Evaluation for the experiment is done through a worksheet-style lab report on which students report their results and answer several questions to probe their understanding of nanoparticle synthesis and powder diffraction.
I have piloted this experiment four times with a total of 120 students. Every partnership has successfully synthesized ZnO, with crystallite sizes mostly in the range of 20-50 nm. The lab worksheet is graded on a 10-point scale, and class averages have ranged from 8.4-9.0 out of 10. Students usually correctly interpret their results to determine whether or not they have successfully made ZnO. Some students make unit conversion errors in calculating crystallite sizes. Students sometimes get confused between d-spacings and particle sizes and incorrectly say that a structure with a larger unit cell would be expected to have narrower diffraction peaks.
I designed this lab experiment to introduce students to the uses of powder X-ray diffraction in the context of the synthesis of a technologically relevant material. Zinc oxide nanoparticles can be synthesized readily with reagents that are inexpensive and relatively benign with regard to student use and waste disposal. Two experiments described in J. Chem. Ed. feature synthesis of ZnO nanoparticle sols and films and their characterization by UV-vis spectroscopy (see web resources below). This new experiment shows powder X-ray diffraction as a tool for characterization of nanomaterials.
In the experiment, students use the base hydrolysis of zinc acetate in ethanol to prepare a sol of ZnO particles. Students add water to the sol to agglomerate the particles and use centrifugation and drying to isolate a solid for characterization by powder X-ray diffraction. Students identify the phase of their solids by matching to a reference from the Powder Diffraction File, and then estimate crystallite sizes by applying the Debye-Scherrer equation.
This material is based in part upon work supported by the National Science Foundation under grant number DMR-0922588. Any opinions, findings, and conclusions or recommendations are those of the author and do not necessarily reflect the views of the National Science Foundation.
Students should be able to:
1) Explain how solution reaction conditions can be designed to control particle growth
2) Use powder diffraction data to identify phases and approximate crystallite sizes in a sample
3) Apply Bragg’s law to predict how diffraction peak positions compare for isostructural compounds with different unit cell dimensions
4) Explain why X-rays are dangerous and what safety features are built into a modern X-ray diffractometer
Zn(OAc)2·2H2O (0.55 g per reaction)
LiOH·H2O (0.15 g per reaction)
Note: When exposed to humidity and CO2 over time, lithium hydroxide can convert to lithium carbonate. When partially converted material is used in the reaction, students have difficultly fully dissolving the lithium salt in ethanol, and the yield is reduced significantly. Storing the LiOH well sealed and away from humidity (for example, in a desiccator) preserves the salt.
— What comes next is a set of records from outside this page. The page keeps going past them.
Output of a DFT surrogate for known or invented materials (not calculations):

ML-r2SCAN meta-GGA gives Sr2AgZn4Sn3 intermetallic in No. 115 an ε″ (interband, 1.5 eV) of 17.2.

ML-r2SCAN meta-GGA gives YZr4Co5 intermetallic in No. 123 an ε″ (interband, 1.5 eV) of 15.2.

ML-r2SCAN meta-GGA gives La2CoGa2 intermetallic in No. 2 an ε″ (interband, 1.5 eV) of 25.2.

ML-r2SCAN meta-GGA gives Hf10Mn2Ga3Fe3Ge2 in No. 187 an ε″ (interband, 1.5 eV) of 27.5.

ML-r2SCAN meta-GGA gives Lu5In3 in P63/mcm an ε″ (interband, 1.5 eV) of 23.6.

ML-r2SCAN meta-GGA predicts that Ba2Nb6Pt3 intermetallic in No. 189 has an ε″ (interband, 1.5 eV) of 27.5.

ML-r2SCAN meta-GGA gives Cu2ZnSi2 (copper zinc silicide) in No. 164 an ε″ (interband, 1.5 eV) of 25.2.

ML-r2SCAN meta-GGA gives Sr2In4Ga3Sc intermetallic in No. 115 an ε″ (interband, 1.5 eV) of 27.2.

ML-r2SCAN meta-GGA predicts that LaCo2GeMn in I4mm has an ε″ (interband, 1.5 eV) of 23.2.

ML-r2SCAN meta-GGA predicts that TiCrRhGa intermetallic in No. 216 has an ε″ (interband, 1.5 eV) of 19.9.

ML-r2SCAN meta-GGA gives Al3Zn2Ga3PtAu in No. 12 an ε″ (interband, 1.5 eV) of 23.0.

ML-r2SCAN meta-GGA gives Sn2Pd2Si3 in Cmcm an ε″ (interband, 1.5 eV) of 35.2.

ML-r2SCAN meta-GGA predicts that Hf2Pd2Au2TaAl in No. 115 has an ε″ (interband, 1.5 eV) of 20.4.

ML-r2SCAN meta-GGA predicts that Ca3MgAl3Ge2 (calcium magnesium aluminum germanide) in No. 189 has an ε″ (interband, 1.5 eV) of 32.1.

ML-r2SCAN meta-GGA gives As5SrAl3 in No. 193 an ε″ (interband, 1.5 eV) of 5.09.

ML-r2SCAN meta-GGA gives Sr2Ti24Nb18Al3In2 in Fm-3m an ε″ (interband, 1.5 eV) of 27.7.

ML-r2SCAN meta-GGA predicts that ThFeAl4 intermetallic in No. 63 has an ε″ (interband, 1.5 eV) of 32.4.

ML-r2SCAN meta-GGA predicts that V2Al3 intermetallic in No. 83 has an ε″ (interband, 1.5 eV) of 23.3.

ML-r2SCAN meta-GGA predicts that Lu5Ga3 intermetallic in No. 193 has an ε″ (interband, 1.5 eV) of 23.6.

ML-r2SCAN meta-GGA predicts that Y2B4Rh9C2 in No. 160 has an ε″ (interband, 1.5 eV) of 26.9.

ML-r2SCAN meta-GGA gives Sc2MnN in P63/mmc an ε″ (interband, 1.5 eV) of 14.9.

ML-r2SCAN meta-GGA gives NbScRu2 in Ima2 an ε″ (interband, 1.5 eV) of 30.0.

ML-r2SCAN meta-GGA predicts that ordered In0.5Al0.5Zn in No. 147 has an ε″ (interband, 1.5 eV) of 49.5.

Equipment (for each student or partnership):
Weighing paper or boats
two magnetic stirplates
two magnetic stirbars
two 125-mL Erlenmeyer flasks
two basins for ice baths – at least one will need to be placed on the stirplate and should be of a non-ferromagnetic material
three 13 x 100 mm test tubes
Equipment (for the entire class):
Abderhalden drying pistol or other apparatus for drying under vacuum
Oven (can be a drying oven) capable of holding a temperature of 120 oC
Access to a powder X-ray diffractometer
Students typically work in partnerships for the experiment. I do the experiment over two weeks. Students work full-time on the synthesis during the first week and do the characterization by powder X-ray diffraction in the second week. Because of radiation safety regulations, the students can't run the diffractometer themselves without completing safety training that is prohibitively time-consuming for the number of students involved. The diffractometer is run by a fully trained undergraduate TA or by me, and the students prepare their samples for the experiment, see the instrument working, and process their data files on the computer.
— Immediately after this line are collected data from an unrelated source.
ML estimates for real and hypothetical materials (not simulated directly):

- amorphous Fe48Co47Al5: ML-DFT (r2SCAN) (remark: a learned potential made the glass) formation energy 0.0 eV per atom
- ($\bar{1}$11)-oriented Au$_{3}$Al(BrO$_{2}$)$_{4}$(BrO$_{3}$)$_{16}$ surface (No. 2): ML-r2SCAN+rVV10 γ$_{surf}$ 0.3 J/m²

At the ML-r²SCAN level, Ru3SrSb3 [No. 176] shows a ρ(300 K) of 112 μΩ·cm.
According to ML-r²SCAN with hybrid band edges, a HoTaO4/SiGe3 stack (remark: a learned potential made the glass; this method failed a lab check; 4f levels left out) has a conduction band offset (HoTaO4 relative to SiGe3) of 1.92 eV.
According to ML-r²SCAN+rVV10, a-Ge39Ga10Te29S22 (remark: a learned potential made the glass) has a formation energy of -0.14 eV per atom.
According to ML-r²SCAN+rVV10, BiCuCrSeO6 [No. 99] has a bulk modulus B of 83 GPa.
At the ML-HSE06 + spin-orbit coupling level, the ZnTe–GaAs heterointerface, coherently strained to (001)-oriented GaAs (remark: this method failed a lab check) shows a conduction band offset (GaAs relative to ZnTe) of -0.65 eV.
According to ML-r²SCAN, CaGe on N-terminated diamond(111) has an areal energy density of the interface of 3.68 J/m2.
According to ML-r²SCAN, Cu4Fe7Ga7Sr6 [No. 3] has an E_form of -0.16 eV per atom.
At the ML-DD-RSH-CAM level, Sc at the Y position (Sc_Y) in yttrium pyrosilicate (Y2Si2O7) [No. 12] (remark: further charges may be stable) shows an E(0/−1) - E_VBM of 7.46 eV.
According to ML-r²SCAN, Mn2Ga2O5 (100) [No. 5] has a surface energy σ of 1.01 J/m2.
According to ML-r²SCAN, Zn3Au6Sr2 [No. 167] has a Drude plasma energy ħΩ_p of 4.14 eV.
At the ML-HSE06 + spin-orbit coupling level, the In0.875Ga0.125As0.375P0.625–AlP heterointerface, coherently strained to (110)-oriented GaAs (remark: this method failed a lab check) shows a conduction band offset (AlP relative to In0.875Ga0.125As0.375P0.625) of 0.11 eV.
According to ML-r²SCAN+rVV10, LuSe3 in bilayer form (remark: this method failed a lab check) has a work of separation of 0.385 J/m2.
At the ML-r²SCAN level, In3Zr5 (0001) [No. 193] shows a work function Φ of 3.45 eV.
According to ML-r²SCAN with HSE06 band edges, AuGa2/F-terminated diamond(110) (remark: this method failed a lab check) has an n-type barrier height of 0.75 eV.
At the ML-r²SCAN level, Ru3Al on amorphous ZrO2 (remark: a learned potential made the glass; this method failed a lab check) shows a metal gate effective work function of 4.30 eV.
According to ML-r²SCAN+rVV10, the Tm_Po–Po_Tm double antisite in BiTmPo3 [No. 160] (charge: 0) has a site-exchange energy for two neighboring atoms of 3.76 eV.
Estimates, from a fitted model

For each compound: ML-estimated highest zone-centre phonon frequency [cm⁻¹]; ML-estimated bulk modulus B [gigapascals]; ML-estimated volume per atom [Å³/atom]; ML-estimated rigidity modulus [gigapascals]; ML-estimated thermal conductivity [W/(cm K)]
Te3H4C7 3200 11 16.50 6.3 0.040
Na2PdBr6 250 16 28.6 5.8 0.010
SrMnV2O7 940 66 13.37 33.3 0.021
Sr4Cd2Bi2S2O15 1000 79 14.68 33.1 0.009
Y4ZnSe8 250 63 25.5 27.9 0.014
Eu2W3O8 690 150 13.05 73 0.039
Si0.32Ge0.68 430 80 21.7 57 0.43
GaH2Ru2O7 1600 180 9.40 73 0.045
Estimates, from a fitted model

compound | ML-estimated Debye θ [K]
ordered KSb0.5P0.5 = 188
CoH12S2O12 = 395
H4C6O3N4 = 299
BaGe2Ru2 = 256
Lu6Se2Sn (Immm) = 210
NbTaPr0.3Ti0.7 = 214
LaPSi3 = 411
IBr3 (P-1) = 112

Example 2.3. In0.9Hg0.1 has an ML-estimated elastic stiffness c_11 of 43.3 GPa.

Properties predicted by machine learning for possibly hypothetical materials (not simulated directly):

When monoclinic Ba2Br6Mn (P21/c, No. 14) is calculated with ML-r²SCAN+U+rVV10, the electron effective mass is 4.6 m₀.
We ran ML-r²SCAN+rVV10 on orthorhombic H8KN3 (C2221, No. 20) and found that its electron effective mass is 0.51 m₀.
When monoclinic AuO (P21/c, No. 14) is calculated with ML-HSE06 with spin-orbit coupling where it matters, over all directions, the electron effective mass is 0.78 m₀.
When triclinic C28H30ZnF4O8 (P-1, No. 2) is calculated with ML-r²SCAN+rVV10, the electron effective mass is 10.9 m₀.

| Crystal | Symmetry | Functional | K_0 [GPa] |
|---|---|---|---|
| PbTi2O5 | Cmmm | ML-DFT-r2SCAN | 131 |
| tetragonal ScIr₄Rh₃ | P4/mmm, no. 123 | ML-DFT-r2SCAN | 291 |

Approximate values from a learned model for possibly hypothetical materials (not first-principles results).

| crystal | space group | case | theory | remark | result |
|---|---|---|---|---|---|
| A15 Nb3Bi | - | (310) face | ML-PBEsol | - | surface energy 2.10 J/m2 |
| film of Nb0.7Ti0.3O2.35 on AlGaAs2 | - | - | ML-r²SCAN with hybrid band edges | a learned potential made the glass; this method failed a lab check | electron barrier -0.17 eV |
| Mg4V2O9 | No. 11 | (001) face | ML-r²SCAN+U | - | ionization energy 7.08 eV |
| amorphous B2O3-doped SiO2 (13 mol% B2O3) | - | - | ML-r²SCAN+rVV10 | a learned potential made the glass | formation energy -2.88 eV/atom |
| Sr2Ag4AuGa3 | No. 115 | - | ML-r2SCAN | - | energy of formation -0.32 eV/atom |
| C2H12Sr2O7As2 | No. 2 | - | ML-r²SCAN+rVV10 | - | hole mass 12.3 m_e |
| Hf2TiMn4SnO12 | P-3m1 | - | ML-r²SCAN+rVV10 | - | predicted band gap 1.42 eV |
| amorphous B2O3-doped SiO2 (8.7 mol% B2O3) | - | - | ML-r2SCAN | a learned potential made the glass | static dielectric constant 3.69 |
| GaNbMoO7 | P3m1 | Mg on Nb's site | ML-r²SCAN with HSE06 band edges | further charges may be stable | transition level above valence band (0/-1) 1.76 eV |
| Na2ZrTiB2O8 | No. 4 | - | ML-r2SCAN | - | hole mass 4.6 m_e |
| monolayer InSe on In(101) | - | - | ML-r²SCAN+rVV10 with HSE06 band edges | this method failed a lab check | electron barrier 0.11 eV |
| MgZn3S4 | C2/c | - | ML-r2SCAN | - | static permittivity 8.1 |
| In0.1875Al0.125Ga0.6875As–In0.625Al0.3125Ga0.0625P heterointerface, strained to GaAs (110) | - | - | ML-HSE06 + SOC | this method failed a lab check | hole barrier from the first layer into the second 0.59 eV |
| La9Y2AlO3 | No. 63 | - | ML-r²SCAN, from the Fermi surface | - | mean plasma frequency 2.46 eV |
| GeSn (Sn content 6.25%)–GaAsSb (Sb content 87.5%) heterointerface, strained to InP (110) | - | - | ML-HSE06 + SOC | this method failed a lab check | electron barrier from the first layer into the second 0.68 eV |
| MgNp2Ga2Ge2TeP8 | I222 | C on Ge's site | ML-HSE06 | further charges may be stable | transition level above valence band (0/-1) 1.08 eV |
| double-layer BaBiSe2F | - | - | ML-r²SCAN+rVV10 | this method failed a lab check | work of separation 0.324 J/m² |
| cubic cobalt disilicide (111) on an orthorhombic calcium titanate (010) substrate, lattice match 4 | - | - | ML-r²SCAN+rVV10 with HSE06 band edges | this method failed a lab check | electron barrier 0.33 eV |
| ZrMoTe2S2 | Pmn21 | - | ML-r2SCAN | - | predicted band gap 0.00 eV |
| Mg2HgF6 | No. 136 | - | ML-r2SCAN | without LO-TO splitting | top optical phonon 529 cm-1 |
| Cs6Zn2I5Br5 | No. 1 | - | ML-HSE06 | - | electronic permittivity 2.86 |
| monolayer PdSe2 on Au(111) | - | - | ML-r²SCAN+rVV10 | - | unrelaxed work of separation 0.83 J/m² |
| RhCdC2 | No. 225 | (100) face | ML-r2SCAN | - | surface energy 0.35 J/m2 |
| ScNb3Fe3SiGePt11 | No. 2 | - | ML-HSE06 | - | predicted band gap 0.00 eV |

Each partnership spends approximately 15 minutes at the instrument for the characterization, so there is time during the second week for another activity. A good complementary activity that students can easily step in and out of is solid-state model building. I do this lab during the solid-state structures unit in my intermediate-level inorganic course. In the lecture part of the course, students are introduced to X-ray diffraction, with a focus on the Bragg law and the relationship between structures and diffraction peak positions.